The larger risk isn't corruption of the data itself or even its gathering, it's false narratives built with good data. You can't challenge the veracity of the data itself, you have to argue against the conclusions made and that's much more difficult.

Comment Re:Externalities. (Score 1) 342

"So when a state 'forgives' taxes, it is just pushing it onto the existing residents"

Do the math. How much are the "existing residents" paying for 50,000 unemployed citizens? So it's not that they are paying zero -- they are a net NEGATIVE on the budget. If the math says it's cheaper to blow off BigBusinessX and lose a bunch of jobs and keep providing aid to unemployed or underemployed people so be it. I think the math would show something quite different, though.

"...nationwide it ends up being a race to the bottom."

Welcome to the world of unintended consequences! Please sign in!

Comment Why go back to Reagan? (Score 1) 286

I personally remember when government data back early in the Reagan presidency went from reporting nearly 15% unemployment nationwide to well under 6% by redefining what "unemployed" meant.

Why go back to Reagan — a hateful RethugliKKKan — (with an uncited "drive-by" accusation) when a beloved Nobel Peace Prize winner did just such a big lie in 2010?

And, if we are searching for the first such lie, we ought to go to, at least, F.D. Roosevelt — another beloved Democrat — and his redefining the price of gold and silver.

Comment Re:Own goal! (Score 2, Insightful) 107

Except, it's a non-fungible choice.

The US has led the free world for 70+ years, and is taken for granted by its allies and even the neutrals - the US military protects them, so they can spend $ on butter not guns (and then out-compete US industries). The US taxpayer's checkbook funds their social spending so they can complain freely about what a shithole America is.

We're spending $billions on foreign aid...that we have to BORROW FROM CHINA. That's like taking out a mortgage so you can continue making donations to United Way.

I've always been an internationalist, moreso than most of my peers but even I recognize that while of course there is enlightened self-interest in foreign aid, we've built a culture of world-addiction to American sacrifice. We're done spending blood and treasure to try to drag some shathole country into the 20th century, to say nothing of the 21st. ISIS is a problem? Yep, maybe fix your own country instead of fleeing to a nicer place. You're overwhelmed with troublesome refugees? Maybe a coast guard or even some semblance of border security is YOUR problem, we're not taking any of them.

No, I would say instead that a few years of China will help the US enormously

Comment Re:Back Up! Back Up!... (Score 1) 147

The problem with really good backup strategies is they are also really expensive, being demanding of disk I/O and disk capacity. We joke sometimes that based on usage patterns, many customers should run production on backup storage and backups to production storage because backup uses more IOPS, throughput and capacity than primary.

I don't know what their systems or processes are like in St Louis or what they had to restore, but a smaller library I worked with once had something like 5 TB of production data (basic LUN consumption for their VM environment).

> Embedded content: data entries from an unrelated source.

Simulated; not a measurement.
{"material": "amorphous Ge₅₀As₁₄Te₂₆Se₁₀", "nominal_atomic_percent": {"As": 14.0, "Ge": 50.0, "Se": 10.0, "Te": 26.0}, "how_its_cells_were_made": "A learned potential (a NEP) cooled 6 melts of about 100 atoms (starting temperature 1200 K) at 0.7 K/ps, under 0.3 GPa, and another, PET-MAD, annealed them. VASP, in r²SCAN+rVV10 without spin, then relaxed each glass's atoms and volume at 0 K. The melts were cooled under a load, which was chosen to bring six trial glasses near their measured densities. So fast a quench leaves more disorder than a real glass has, and the composition may really crystallise or unmix.", "cell": "Number 3 of 6. One cell's values scatter about the glass's.", "atoms_in_the_cell": {"As": 14, "Ge": 50, "Se": 10, "Te": 26}, "structure": {"method": "A learned potential's quench, last relaxed in r²SCAN+rVV10 by our DFT code.", "cubic_cell_side_angstrom": 14.168, "positions_angstrom": {"As": [[9.94, 4.47, 6.57], [1.39, 12.97, 2.31], [8.23, 12.72, 0.79], [6.12, 8.24, 10.57], [9.64, 6.8, 7.2], [8.8, 13.65, 9.1], [12.34, 7.97, 2.4], [12.72, 4.89, 9.27], [0.33, 9.08, 2.85], [9.7, 6.98, 0.73], [9.64, 4.29, 12.18], [12.93, 8.9, 7.99], [4.41, 9.29, 13.46], [0.11, 13.01, 4.44]], "Ge": [[1.73, 0.37, 14.09], [3.45, 5.45, 7.18], [10.83, 3.52, 10.19], [8.99, 6.45, 11.28], [7.78, 6.79, 9.12], [2.36, 2.37, 9.5], [11.99, 9.57, 5.82], [10.91, 7.96, 11.01], [8.35, 9.75, 2.87], [0.43, 10.79, 13.24], [7.09, 10.44, 11.22], [4.51, 11.63, 0.23], [13.28, 0.88, 8.76], [7.52, 11.55, 9.01], [9.97, 11.01, 6.23], [7.86, 7.19, 13.28], [0.47, 10.71, 8.77], [3.57, 12.21, 3.49], [11.16, 5.48, 13.64], [7.85, 0.92, 5.02], [7.96, 9.61, 13.38], [5.74, 3.83, 0.6], [0.79, 4.9, 3.95], [8.9, 5.62, 2.55], [10.63, 10.43, 10.91], [2.99, 3.65, 12.89], [6.62, 0.24, 1.39], [12.39, 4.22, 6.92], [14.15, 11.11, 1.55], [5.39, 3.76, 7.33], [13.33, 6.01, 5.45], [6.08, 1.67, 13.63], [10.77, 9.8, 2.05], [11.35, 7.43, 4.71], [7.33, 3.77, 2.43], [14.08, 10.52, 4.83], [8.97, 3.17, 8.46], [12.36, 4.21, 1.18], [7.67, 1.12, 7.59], [0.5, 7.53, 6.91], [8.05, 13.02, 12.45], [5.72, 6.1, 13.87], [2.18, 9.07, 9.82], [13.83, 1.5, 12.81], [2.81, 2.05, 5.39], [13.38, 1.95, 6.39], [6.84, 10.72, 1.07], [11.49, 7.0, 8.87], [4.56, 9.14, 8.95], [10.37, 13.23, 7.24]], "Se": [[12.5, 1.91, 0.65], [8.82, 9.81, 7.98], [2.09, 12.44, 12.81], [12.55, 12.81, 8.05], [1.4, 3.11, 7.3], [1.24, 0.21, 9.67], [7.78, 1.27, 12.07], [7.0, 4.43, 9.24], [5.56, 12.2, 12.11], [8.36, 11.49, 4.53]], "Te": [[0.62, 3.8, 11.82], [13.15, 11.47, 11.15], [12.81, 7.19, 12.58], [0.6, 2.29, 3.77], [2.03, 9.58, 6.2], [10.58, 0.96, 5.5], [4.32, 5.62, 11.7], [2.42, 13.41, 5.8], [1.54, 6.6, 9.18], [5.09, 1.28, 8.29], [3.86, 1.22, 12.25], [8.75, 1.71, 1.98], [10.38, 10.55, 13.62], [4.84, 0.4, 3.28], [3.2, 5.72, 4.51], [11.88, 12.17, 2.37], [7.81, 7.43, 4.09], [11.01, 4.25, 3.44], [3.28, 3.61, 1.3], [0.43, 5.54, 1.42], [7.03, 3.55, 5.07], [11.72, 1.15, 11.02], [5.23, 7.51, 7.01], [4.37, 7.68, 1.33], [2.0, 8.65, 12.55], [5.08, 11.59, 8.08]]}}, "density": {"method": "The volume that VASP's r²SCAN+rVV10 gave after the learned potential's quench.", "known_error": "It was about 4% under the measured density in 32 chalcogenide glasses and films.", "g_per_cm3": 5.13}, "thermal_conductivity": {"method": "Calculated by the harmonic theory of Allen and Feldman, in r²SCAN+rVV10 without spin, by our plane-wave PAW DFT code. That relaxed the cell's atoms again at its volume, to 0.003 eV/Å, and found its force constants by perturbation theory, at 300 eV and Γ. They were interpolated to 4×4×4 wavevectors, with the long-ranged forces of the Born charges. A mode's diffusivity sums its couplings to the others by the heat flux, and we gave that sum's delta function a Gaussian's standard deviation of 0.41 meV, which is four spacings of the lower half of the modes. The modes have Bose–Einstein statistics, and the structure is frozen at every temperature. Anharmonicity, the long free paths of sound waves, any electrons' heat and a film's interfaces are left out.", "known_error": "It usually reads low, and it failed its check on changes. For about 35 chalcogenide glasses and films at room temperature, it gave a median of about 0.75 of the measured value, and 0.6 to 1.15 for eight in ten. Most bulk selenides read about 0.7, as did Ge₂Sb₂Te₅, the best-measured film, while one laboratory's films and two Te-rich glasses mostly read high. It followed the changes among bulk Ge–Ga–Se glasses, but among like tellurides it did worse than assuming none. Other temperatures are unchecked, and many such glasses soften or crystallise below 600 K.", "at_300_k_w_per_m_k": 0.173, "along_x_y_and_z_at_300_k_w_per_m_k": [0.172, 0.176, 0.17], "by_temperature_w_per_m_k": {"100 K": 0.155, "150 K": 0.165, "200 K": 0.169, "250 K": 0.171, "300 K": 0.173, "400 K": 0.174, "500 K": 0.174, "600 K": 0.175}}, "dielectric_response": {"method": "Perturbation theory in r²SCAN+rVV10 by our DFT code, on one shifted k-point, with the ions' part from the harmonic modes at Γ. One soft mode can dominate that part in a cell.", "known_error": "These weren't checked against measurements, and defect levels in a quenched cell's gap can inflate them. In 99 chalcogenide cells the electronic constant was a median 6% above that of a method in VASP, and the static one 9%. In this cell, the program warned that the k-points may be too few for this response.", "electronic_dielectric_constant": 17.4, "static_dielectric_constant": 29.7, "mean_born_charges_e": {"As": -0.58, "Ge": 1.51, "Se": -2.35, "Te": -1.69}}, "run_times": ["r²SCAN+rVV10 relaxation, perturbation theory with a field and Allen–Feldman sums in our DFT code (100 atoms): 1,095 s on 16 vCPUs (AMD EPYC)."]}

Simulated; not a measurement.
{"material": "amorphous Ta₈₀Bi₂₀ oxide", "nominal_atomic_percent": {"Bi": 6.06, "O": 69.7, "Ta": 24.24}, "how_its_cells_were_made": "The learned potential PET-MAD-S 1.6 cooled 6 melts of about 99 atoms (starting temperature 4000 to 4400 K) at 87 to 96 K/ps, with its pressure corrected to DFT's, to 45% of their starting temperature, and then to 300 K in a few ps. VASP, in r²SCAN+rVV10 without spin, then relaxed each glass's atoms and volume at 0 K. Springs kept the hot anions from pairing. So fast a quench leaves more disorder than a real glass has, and the composition may really crystallise or unmix.", "cell": "Number 5 of 6. One cell's values scatter about the glass's.", "atoms_in_the_cell": {"Bi": 6, "O": 69, "Ta": 24}, "structure": {"method": "A learned potential's quench, last relaxed in r²SCAN+rVV10 by our DFT code.", "cubic_cell_side_angstrom": 11.105, "positions_angstrom": {"Bi": [[5.98, 8.62, 2.35], [0.57, 8.52, 7.87], [1.87, 1.19, 6.82], [2.5, 2.28, 2.66], [10.89, 4.35, 7.5], [1.7, 10.89, 10.68]], "O": [[2.67, 4.76, 9.55], [6.5, 6.12, 7.85], [3.6, 10.0, 9.74], [0.36, 6.37, 8.39], [6.89, 0.34, 5.97], [8.57, 9.45, 4.12], [3.96, 6.81, 0.93], [9.37, 10.43, 6.92], [6.5, 3.48, 7.24], [10.96, 1.85, 6.8], [6.46, 6.6, 1.22], [2.6, 7.15, 4.73], [8.17, 1.6, 2.31], [8.32, 1.56, 8.01], [6.49, 3.34, 10.05], [5.49, 0.84, 8.75], [9.55, 10.73, 9.7], [2.32, 7.61, 9.57], [10.65, 2.53, 1.63], [8.7, 8.33, 9.48], [0.18, 8.99, 10.54], [0.89, 2.28, 4.08], [5.02, 9.45, 0.65], [1.74, 5.05, 3.17], [4.89, 1.91, 6.25], [9.93, 10.5, 1.44], [4.41, 10.46, 5.6], [2.42, 9.24, 0.81], [10.52, 6.23, 4.16], [6.78, 4.99, 5.11], [10.85, 1.99, 9.43], [4.52, 5.33, 3.29], [7.12, 8.4, 7.14], [9.28, 3.59, 4.28], [6.51, 9.69, 9.58], [5.16, 7.57, 9.69], [6.09, 2.48, 4.12], [6.45, 10.78, 3.29], [6.17, 0.98, 0.45], [5.09, 7.93, 5.3], [8.11, 5.81, 2.91], [4.5, 5.42, 6.0], [2.5, 8.7, 6.96], [6.45, 3.96, 1.62], [10.27, 5.41, 1.7], [1.79, 9.99, 4.62], [3.68, 1.18, 10.86], [7.86, 7.16, 5.17], [1.43, 2.7, 0.04], [3.85, 0.93, 3.53], [3.52, 3.44, 4.69], [3.95, 3.94, 0.6], [0.66, 8.26, 2.66], [11.02, 4.72, 10.32], [9.81, 0.51, 3.93], [1.63, 0.32, 1.98], [9.25, 7.51, 0.74], [9.03, 3.95, 8.93], [0.85, 10.93, 8.16], [1.46, 4.86, 6.04], [1.36, 6.43, 0.73], [7.69, 9.56, 1.36], [7.54, 6.07, 10.06], [2.59, 2.27, 8.52], [3.66, 9.07, 3.18], [8.77, 1.84, 10.85], [9.25, 5.2, 6.52], [8.66, 4.09, 0.45], [10.2, 8.05, 6.22]], "Ta": [[3.0, 2.91, 10.27], [6.97, 7.87, 9.03], [5.32, 3.62, 5.39], [5.0, 5.24, 1.55], [5.24, 10.9, 10.36], [8.48, 10.78, 2.69], [6.56, 1.49, 7.39], [2.74, 5.29, 4.84], [10.33, 3.04, 10.89], [8.35, 5.91, 1.06], [8.68, 8.98, 5.95], [9.56, 9.3, 11.02], [8.91, 5.47, 4.65], [6.18, 6.64, 6.01], [10.03, 0.68, 8.19], [3.7, 8.15, 10.75], [1.93, 9.67, 2.71], [1.35, 5.95, 10.02], [3.3, 8.92, 5.3], [7.31, 2.46, 0.74], [7.32, 4.5, 8.89], [0.52, 6.33, 2.49], [10.24, 2.23, 3.43], [5.38, 0.63, 4.55]]}}, "density": {"method": "The volume that VASP's r²SCAN+rVV10 gave after the learned potential's quench.", "known_error": "It was 4% from the measured density (root mean square) in 45 oxide glasses and dense films.", "g_per_cm3": 8.13}, "thermal_conductivity": {"method": "Calculated by the harmonic theory of Allen and Feldman, in r²SCAN+rVV10 without spin, by our plane-wave PAW DFT code. That relaxed the cell's atoms again at its volume, to 0.003 eV/Å, and found its force constants by perturbation theory, at 500 eV and Γ. They were interpolated to 4×4×4 wavevectors, with the long-ranged forces of the Born charges. A mode's diffusivity sums its couplings to the others by the heat flux, and we gave that sum's delta function a Gaussian's standard deviation of 1.1 meV, which is four spacings of the lower half of the modes. The modes have Bose–Einstein statistics, and the structure is frozen at every temperature. Anharmonicity, the long free paths of sound waves, any electrons' heat and a film's interfaces are left out.", "known_error": "It usually reads low, and it failed its check on films. For about 55 bulk oxide glasses at room temperature, it gave a median 0.8 of the measured value, and 0.65 to 1.1 for eight in ten. About a quarter of those were measured as diffusivities, which we multiplied by our own heat capacities. For 19 oxide and nitride films the median was 0.8 too, but that range was 0.5 to 1.6, and it predicted the changes between one laboratory's films no better than assuming none. In–Zn and In–Ga–Zn oxides read 0.45 to 0.75, and no oxide of Hf or Zr could be checked. Other temperatures are nearly unchecked, and the cold values can be much lower still, as Si₃N₄'s was at 100 K.", "at_300_k_w_per_m_k": 0.685, "along_x_y_and_z_at_300_k_w_per_m_k": [0.644, 0.791, 0.621], "by_temperature_w_per_m_k": {"100 K": 0.371, "150 K": 0.49, "200 K": 0.577, "250 K": 0.639, "300 K": 0.685, "400 K": 0.745, "500 K": 0.78, "600 K": 0.802}}, "dielectric_response": {"method": "Perturbation theory in r²SCAN+rVV10 by our DFT code, on a shifted 2×2×2 mesh, with the ions' part from the harmonic modes at Γ. One soft mode can dominate that part in a cell.", "known_error": "These weren't themselves checked against measurements. In 356 oxide cells both constants were a median 2% above those of a method in VASP, whose static constant erred by about 25% against measured oxides. That one was 1.6 to 1.8 times too high for five of nine films with much La or Zr, and only 0.4 to 0.6 of the four highest measured constants, those of Nb₂O₅, SrTa₂O₆, LaLuO₃ and a bismuth borate.", "electronic_dielectric_constant": 4.64, "static_dielectric_constant": 25.8, "mean_born_charges_e": {"Bi": 4.46, "O": -2.56, "Ta": 6.23}}, "run_times": ["r²SCAN+rVV10 relaxation, perturbation theory with a field and Allen–Feldman sums in our DFT code (99 atoms): 459 s on 16 vCPUs (AMD EPYC)."]}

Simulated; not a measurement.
{"formula": "LaPuO2I2", "space_group": "P4mm", "property": "magnetic ground state among collinear orders", "method": {"name": "r²SCAN+rVV10", "program": "dft", "known_error": "On compounds of Ce, Yb and the actinides in our tests, it told rightly whether a magnet has a net moment or is an antiferromagnet in 29 of 41, and gave moments to 30 of 43 that have no magnetic order."}, "notes": ["The moments are spins alone, and a site's is that within a sphere whose radius is about 0.4 of its atom's shortest bond.", "The values with spin–orbit coupling rest on a further run, with no atom moved and the spins started along c. All the others leave it out. A small change in an actinide's spin doesn't show that the coupling matters little.", "A partly filled 5f shell has several states in r²SCAN, and a calculation can end in one that is up to 0.1 eV per atom above the lowest, with another gap and another ranking of the magnetic orders.", "The moments on plutonium are the spins alone, without the orbital moment, which opposes the spin and is usually as large or larger. The real moments on plutonium, and their order, may be quite different, or they may vanish. With five 5f electrons plutonium's real moment is about 1 μB at most, and with six it is zero, so a larger spin here doesn't mean a larger real moment.", "The fillings of the 5f orbitals in these states weren't compared, so some of the difference between them may not be a coupling of the spins.", "r²SCAN puts the filled 5f levels of plutonium too high and the empty ones too low, so the real gap may be much wider than r²SCAN's, as it was by 1.5 to 2 eV in our tests of three dioxides."], "caution": "Some of these results are doubtful; see the notes after them.", "values": {"magnetic_order": "antiferromagnetic", "kind_of_order_is_decided_in_this_method": true, "net_moment_μB_per_formula_unit": 0.0, "site_moments_μB": {"Pu": [4.36, -4.36]}, "with_spin_orbit": {"sizes_of_spin_moments_μB": {"Pu": 4.18}}, "without_it_on_the_same_k_points": {"sizes_of_spin_moments_μB": {"Pu": 4.36}}, "list_of_orders_from_another_structure_or_filling": [{"order": "the ground state's order (spins opposed in half of the Pu–Pu pairs at 4.08 Å, half at 5.77 Å and none at 9.18 Å)", "energy_meV_per_magnetic_atom": -125}, {"order": "parallel spins", "energy_meV_per_magnetic_atom": 0}, {"order": "spins opposed in none of the Pu–Pu pairs at 4.08 Å, none at 5.77 Å and all at 9.18 Å", "energy_meV_per_magnetic_atom": 0.2}, {"order": "spins opposed in half of the Pu–Pu pairs at 4.08 Å, all at 5.77 Å and none at 9.18 Å", "energy_meV_per_magnetic_atom": 0.9}, {"order": "spins opposed in all of the Pu–Pu pairs at 4.08 Å, none at 5.77 Å and all at 9.18 Å", "energy_meV_per_magnetic_atom": 116}]}, "structure": {"cell": {"a": 4.086, "c": 9.183}, "sites": [["La", "1a", 0, 0, 0], ["Pu", "1b", 0.5, 0.5, 0.2591], ["O", "2c", 0.5, 0, 0.1331], ["I", "1a", 0, 0, 0.4588], ["I", "1b", 0.5, 0.5, 0.7943]], "relaxed_in": "r²SCAN+rVV10", "starting_structure": "a calculated one from the Open Quantum Materials Database"}, "ground_state": {"method": "r²SCAN+rVV10", "program": "dft", "energy_above_hull_meV_per_atom": 7}, "notes_on_the_results": {"notes": ["By their coarse meshes of k-points, the list's energies can be several meV off.", "Spins are opposed in half of the Pu–Pu pairs at 4.09 Å and in half at 5.78 Å. The spins form (110) layers 2.9 Å apart, two up and two down.", "This is the lowest state found from seven collinear starts. The list's distances and energies, per Pu, are from rougher runs with fewer k-points, on the structure to which parallel spins first relaxed. With the full k-points, this state lies 33 meV per Pu below parallel spins. The list leaves out further states, from +0.9 up. In the list, the state at +116 is a metal.", "Parallel spins gain 128 meV per Pu by a distortion that changes the crystal's symmetry, to which an opposed order led, and the comparison allows for that. Much of that gain may come from another filling of the f orbitals, and not from the atoms' moves.", "In its magnetic order, a distortion shifts atoms by up to 0.02 Å, which is averaged out in the structure that is given. Before that averaging, Pu has 4 O (2 at 2.33 and 2 at 2.37 Å).", "The list is from before parallel spins gained 128 meV per Pu, so its differences hold much of that gain, and aren't couplings of the spins.", "The ground state's band edges weren't searched for again with spin–orbit coupling, so its gap with that may be too wide."]}}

A total restore from disk backup capable of aggregate throughput of 100 MB/sec is in the neighborhood of 13 hours for that much data, and I would say for most places a backup storage, system and primary storage environment capable of running restores at that rate is pretty impressive, usually it bogs someplace in the backup software (assembling data from incremental chains, decompression or something).

Improving on that can be done, but it's never cheap -- secondary production-quality storage that holds frequent replicas, for example, but it requires more storage and more money, and even if its not right, budget realities often prevent a customer from buying 2-3x needed production-quality capacity to store this.